WORK ORDER
In the listing that follows, locate the line containing "[PBEsol] ZrHf4BN4 (I4/m): DOS" and the line containing "[r2SCAN] NiPtCo2Fe6 (P4mm), Al". Retype exactly those two lines and every line between them, and nothing more.

PROVIDED ENTRIES
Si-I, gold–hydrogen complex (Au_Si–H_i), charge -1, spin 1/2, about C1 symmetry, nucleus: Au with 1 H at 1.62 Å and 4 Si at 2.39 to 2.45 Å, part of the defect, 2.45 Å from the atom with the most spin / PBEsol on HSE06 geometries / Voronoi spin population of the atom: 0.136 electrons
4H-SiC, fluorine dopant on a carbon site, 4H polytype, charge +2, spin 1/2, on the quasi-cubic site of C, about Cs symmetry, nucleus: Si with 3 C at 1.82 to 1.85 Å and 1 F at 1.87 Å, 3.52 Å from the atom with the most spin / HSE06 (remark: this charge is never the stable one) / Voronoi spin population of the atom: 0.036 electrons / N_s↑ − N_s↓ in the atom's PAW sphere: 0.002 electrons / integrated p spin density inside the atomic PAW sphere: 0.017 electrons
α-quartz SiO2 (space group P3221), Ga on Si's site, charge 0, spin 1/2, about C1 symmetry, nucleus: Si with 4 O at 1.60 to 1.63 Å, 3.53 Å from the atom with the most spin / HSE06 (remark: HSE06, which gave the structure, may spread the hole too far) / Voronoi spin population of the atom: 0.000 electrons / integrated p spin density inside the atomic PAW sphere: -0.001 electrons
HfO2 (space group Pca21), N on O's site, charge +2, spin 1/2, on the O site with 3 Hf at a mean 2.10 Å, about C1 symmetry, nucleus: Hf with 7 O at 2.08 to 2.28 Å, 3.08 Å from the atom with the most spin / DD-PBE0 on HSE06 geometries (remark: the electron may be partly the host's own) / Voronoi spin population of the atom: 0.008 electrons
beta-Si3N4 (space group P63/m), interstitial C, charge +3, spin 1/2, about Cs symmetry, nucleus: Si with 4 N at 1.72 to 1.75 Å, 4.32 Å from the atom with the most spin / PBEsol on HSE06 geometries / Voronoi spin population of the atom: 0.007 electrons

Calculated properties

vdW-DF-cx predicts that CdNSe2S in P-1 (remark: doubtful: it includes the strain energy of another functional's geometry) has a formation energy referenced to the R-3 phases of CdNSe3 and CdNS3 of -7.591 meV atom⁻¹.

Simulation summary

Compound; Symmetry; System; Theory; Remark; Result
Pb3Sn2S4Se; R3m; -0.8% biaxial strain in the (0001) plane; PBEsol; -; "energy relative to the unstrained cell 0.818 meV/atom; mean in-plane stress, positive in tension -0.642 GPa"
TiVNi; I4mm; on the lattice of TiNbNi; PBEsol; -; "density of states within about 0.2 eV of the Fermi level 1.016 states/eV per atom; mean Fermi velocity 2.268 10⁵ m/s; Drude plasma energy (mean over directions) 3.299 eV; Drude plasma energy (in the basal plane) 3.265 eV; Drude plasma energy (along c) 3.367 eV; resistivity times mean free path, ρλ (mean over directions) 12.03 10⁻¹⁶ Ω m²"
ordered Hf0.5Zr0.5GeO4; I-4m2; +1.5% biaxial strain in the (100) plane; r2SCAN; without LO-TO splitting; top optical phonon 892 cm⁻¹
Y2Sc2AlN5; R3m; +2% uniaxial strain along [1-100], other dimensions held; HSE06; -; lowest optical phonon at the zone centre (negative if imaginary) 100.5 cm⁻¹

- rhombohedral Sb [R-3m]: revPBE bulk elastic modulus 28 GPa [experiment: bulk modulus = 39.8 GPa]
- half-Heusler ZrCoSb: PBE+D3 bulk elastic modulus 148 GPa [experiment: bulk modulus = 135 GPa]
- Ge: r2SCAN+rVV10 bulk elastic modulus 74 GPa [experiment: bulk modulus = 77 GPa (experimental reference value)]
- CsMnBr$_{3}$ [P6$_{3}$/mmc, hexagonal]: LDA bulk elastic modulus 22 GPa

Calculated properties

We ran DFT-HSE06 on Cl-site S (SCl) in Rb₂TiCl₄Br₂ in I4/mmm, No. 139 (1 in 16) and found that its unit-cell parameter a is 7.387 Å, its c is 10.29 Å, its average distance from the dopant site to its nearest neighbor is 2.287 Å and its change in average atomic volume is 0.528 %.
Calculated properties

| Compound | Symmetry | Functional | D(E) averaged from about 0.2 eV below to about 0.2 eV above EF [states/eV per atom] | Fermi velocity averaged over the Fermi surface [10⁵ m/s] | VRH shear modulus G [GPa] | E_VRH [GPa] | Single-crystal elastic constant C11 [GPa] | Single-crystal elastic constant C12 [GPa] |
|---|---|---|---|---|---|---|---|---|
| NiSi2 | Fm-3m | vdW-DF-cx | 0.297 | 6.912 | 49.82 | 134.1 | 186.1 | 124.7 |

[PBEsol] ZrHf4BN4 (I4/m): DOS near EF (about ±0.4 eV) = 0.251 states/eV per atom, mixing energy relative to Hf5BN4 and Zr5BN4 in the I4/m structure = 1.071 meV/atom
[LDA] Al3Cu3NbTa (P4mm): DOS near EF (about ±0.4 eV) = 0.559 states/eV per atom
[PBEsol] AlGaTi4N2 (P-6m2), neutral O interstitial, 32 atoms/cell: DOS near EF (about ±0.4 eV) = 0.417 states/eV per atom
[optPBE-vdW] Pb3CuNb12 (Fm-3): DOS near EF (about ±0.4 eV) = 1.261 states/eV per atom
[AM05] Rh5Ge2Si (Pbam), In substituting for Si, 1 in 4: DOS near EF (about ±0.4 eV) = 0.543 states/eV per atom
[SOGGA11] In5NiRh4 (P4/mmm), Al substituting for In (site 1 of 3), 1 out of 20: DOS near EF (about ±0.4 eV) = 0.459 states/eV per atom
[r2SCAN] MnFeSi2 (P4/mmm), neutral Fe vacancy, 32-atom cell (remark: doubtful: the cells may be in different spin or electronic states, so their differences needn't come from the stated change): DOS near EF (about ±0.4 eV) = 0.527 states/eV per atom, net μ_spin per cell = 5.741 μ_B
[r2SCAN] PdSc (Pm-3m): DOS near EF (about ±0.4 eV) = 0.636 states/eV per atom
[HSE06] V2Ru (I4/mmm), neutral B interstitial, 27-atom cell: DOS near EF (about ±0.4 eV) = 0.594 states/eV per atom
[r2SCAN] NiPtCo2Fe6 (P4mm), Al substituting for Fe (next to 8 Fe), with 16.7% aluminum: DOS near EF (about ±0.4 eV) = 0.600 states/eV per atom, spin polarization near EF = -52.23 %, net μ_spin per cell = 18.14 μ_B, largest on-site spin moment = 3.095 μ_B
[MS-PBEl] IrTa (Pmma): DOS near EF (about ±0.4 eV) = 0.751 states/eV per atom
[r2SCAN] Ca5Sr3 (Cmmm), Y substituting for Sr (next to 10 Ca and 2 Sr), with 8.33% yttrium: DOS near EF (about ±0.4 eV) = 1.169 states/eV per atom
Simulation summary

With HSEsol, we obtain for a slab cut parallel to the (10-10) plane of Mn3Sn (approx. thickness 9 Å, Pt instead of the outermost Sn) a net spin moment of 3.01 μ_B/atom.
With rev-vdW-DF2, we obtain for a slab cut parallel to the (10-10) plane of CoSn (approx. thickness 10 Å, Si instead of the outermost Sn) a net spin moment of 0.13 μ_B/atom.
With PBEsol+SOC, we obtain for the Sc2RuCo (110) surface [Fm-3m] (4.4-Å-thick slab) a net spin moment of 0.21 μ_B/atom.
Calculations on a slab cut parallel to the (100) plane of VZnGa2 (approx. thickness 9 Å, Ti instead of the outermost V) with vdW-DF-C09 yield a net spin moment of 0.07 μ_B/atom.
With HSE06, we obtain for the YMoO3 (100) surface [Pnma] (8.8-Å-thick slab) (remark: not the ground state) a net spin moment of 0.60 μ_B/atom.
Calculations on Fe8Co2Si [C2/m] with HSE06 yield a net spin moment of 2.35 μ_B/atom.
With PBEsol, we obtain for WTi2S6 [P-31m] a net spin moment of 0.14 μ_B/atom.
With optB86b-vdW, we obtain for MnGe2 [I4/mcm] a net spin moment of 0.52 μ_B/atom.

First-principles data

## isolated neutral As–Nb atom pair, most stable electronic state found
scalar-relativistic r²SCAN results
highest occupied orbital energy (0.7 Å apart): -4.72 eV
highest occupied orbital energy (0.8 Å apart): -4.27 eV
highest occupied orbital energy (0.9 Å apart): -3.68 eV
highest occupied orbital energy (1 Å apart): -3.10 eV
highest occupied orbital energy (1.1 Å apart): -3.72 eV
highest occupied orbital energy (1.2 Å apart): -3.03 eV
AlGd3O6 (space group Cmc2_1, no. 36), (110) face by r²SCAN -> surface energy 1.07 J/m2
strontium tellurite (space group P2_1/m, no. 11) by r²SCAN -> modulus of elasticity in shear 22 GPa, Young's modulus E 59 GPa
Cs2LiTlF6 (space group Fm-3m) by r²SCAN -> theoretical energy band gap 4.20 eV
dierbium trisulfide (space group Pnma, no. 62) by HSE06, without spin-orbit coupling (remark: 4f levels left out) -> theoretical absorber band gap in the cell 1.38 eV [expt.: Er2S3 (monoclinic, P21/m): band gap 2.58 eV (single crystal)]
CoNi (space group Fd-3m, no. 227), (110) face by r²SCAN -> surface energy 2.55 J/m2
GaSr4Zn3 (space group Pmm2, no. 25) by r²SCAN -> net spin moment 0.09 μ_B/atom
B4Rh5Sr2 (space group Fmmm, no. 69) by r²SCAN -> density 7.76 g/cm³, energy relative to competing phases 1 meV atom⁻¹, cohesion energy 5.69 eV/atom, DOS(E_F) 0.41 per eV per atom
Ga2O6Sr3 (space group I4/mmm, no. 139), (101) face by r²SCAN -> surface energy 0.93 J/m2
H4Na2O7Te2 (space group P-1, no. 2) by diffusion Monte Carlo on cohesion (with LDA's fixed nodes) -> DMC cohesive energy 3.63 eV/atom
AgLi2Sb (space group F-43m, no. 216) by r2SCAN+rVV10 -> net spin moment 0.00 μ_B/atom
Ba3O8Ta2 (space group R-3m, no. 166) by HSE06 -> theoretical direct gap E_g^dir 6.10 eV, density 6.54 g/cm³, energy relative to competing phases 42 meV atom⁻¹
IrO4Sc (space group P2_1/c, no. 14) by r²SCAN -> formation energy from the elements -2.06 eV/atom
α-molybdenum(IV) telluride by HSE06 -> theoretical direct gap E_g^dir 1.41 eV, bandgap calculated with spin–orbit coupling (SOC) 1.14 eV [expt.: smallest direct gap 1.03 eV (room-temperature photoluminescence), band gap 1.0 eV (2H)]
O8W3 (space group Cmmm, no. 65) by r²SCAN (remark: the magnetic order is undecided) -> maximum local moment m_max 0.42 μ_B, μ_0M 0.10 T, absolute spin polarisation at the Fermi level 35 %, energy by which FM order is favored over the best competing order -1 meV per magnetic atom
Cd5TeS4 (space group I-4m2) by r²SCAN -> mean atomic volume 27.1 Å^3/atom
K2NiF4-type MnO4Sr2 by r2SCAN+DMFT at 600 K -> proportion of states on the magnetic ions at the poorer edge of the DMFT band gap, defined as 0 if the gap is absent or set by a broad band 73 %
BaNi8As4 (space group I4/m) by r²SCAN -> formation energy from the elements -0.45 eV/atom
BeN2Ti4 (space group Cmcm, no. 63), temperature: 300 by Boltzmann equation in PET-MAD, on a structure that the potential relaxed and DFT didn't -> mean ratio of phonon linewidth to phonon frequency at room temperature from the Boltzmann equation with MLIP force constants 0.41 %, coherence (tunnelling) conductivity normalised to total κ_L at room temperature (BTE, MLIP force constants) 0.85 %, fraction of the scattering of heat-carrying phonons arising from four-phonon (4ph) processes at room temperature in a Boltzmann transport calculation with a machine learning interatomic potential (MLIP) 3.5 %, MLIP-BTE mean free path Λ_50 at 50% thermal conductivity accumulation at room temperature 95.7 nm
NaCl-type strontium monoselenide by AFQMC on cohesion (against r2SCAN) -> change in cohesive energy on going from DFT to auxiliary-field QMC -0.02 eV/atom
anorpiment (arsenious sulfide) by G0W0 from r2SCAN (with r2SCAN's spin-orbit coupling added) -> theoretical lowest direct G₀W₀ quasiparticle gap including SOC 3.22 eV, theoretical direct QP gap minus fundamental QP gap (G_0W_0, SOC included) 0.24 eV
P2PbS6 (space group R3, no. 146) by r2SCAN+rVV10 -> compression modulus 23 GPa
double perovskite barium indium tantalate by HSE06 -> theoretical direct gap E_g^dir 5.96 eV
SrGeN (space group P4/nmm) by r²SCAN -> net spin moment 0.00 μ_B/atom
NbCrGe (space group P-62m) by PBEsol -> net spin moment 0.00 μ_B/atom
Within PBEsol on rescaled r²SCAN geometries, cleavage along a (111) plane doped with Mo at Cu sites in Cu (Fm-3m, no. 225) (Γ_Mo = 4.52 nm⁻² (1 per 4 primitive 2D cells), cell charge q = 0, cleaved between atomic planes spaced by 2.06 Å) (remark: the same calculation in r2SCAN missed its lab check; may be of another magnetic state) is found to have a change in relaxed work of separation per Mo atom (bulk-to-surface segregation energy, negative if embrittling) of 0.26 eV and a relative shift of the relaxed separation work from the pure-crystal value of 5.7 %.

EXERCISE RESULT
[PBEsol] ZrHf4BN4 (I4/m): DOS near EF (about ±0.4 eV) = 0.251 states/eV per atom, mixing energy relative to Hf5BN4 and Zr5BN4 in the I4/m structure = 1.071 meV/atom
[LDA] Al3Cu3NbTa (P4mm): DOS near EF (about ±0.4 eV) = 0.559 states/eV per atom
[PBEsol] AlGaTi4N2 (P-6m2), neutral O interstitial, 32 atoms/cell: DOS near EF (about ±0.4 eV) = 0.417 states/eV per atom
[optPBE-vdW] Pb3CuNb12 (Fm-3): DOS near EF (about ±0.4 eV) = 1.261 states/eV per atom
[AM05] Rh5Ge2Si (Pbam), In substituting for Si, 1 in 4: DOS near EF (about ±0.4 eV) = 0.543 states/eV per atom
[SOGGA11] In5NiRh4 (P4/mmm), Al substituting for In (site 1 of 3), 1 out of 20: DOS near EF (about ±0.4 eV) = 0.459 states/eV per atom
[r2SCAN] MnFeSi2 (P4/mmm), neutral Fe vacancy, 32-atom cell (remark: doubtful: the cells may be in different spin or electronic states, so their differences needn't come from the stated change): DOS near EF (about ±0.4 eV) = 0.527 states/eV per atom, net μ_spin per cell = 5.741 μ_B
[r2SCAN] PdSc (Pm-3m): DOS near EF (about ±0.4 eV) = 0.636 states/eV per atom
[HSE06] V2Ru (I4/mmm), neutral B interstitial, 27-atom cell: DOS near EF (about ±0.4 eV) = 0.594 states/eV per atom
[r2SCAN] NiPtCo2Fe6 (P4mm), Al substituting for Fe (next to 8 Fe), with 16.7% aluminum: DOS near EF (about ±0.4 eV) = 0.600 states/eV per atom, spin polarization near EF = -52.23 %, net μ_spin per cell = 18.14 μ_B, largest on-site spin moment = 3.095 μ_B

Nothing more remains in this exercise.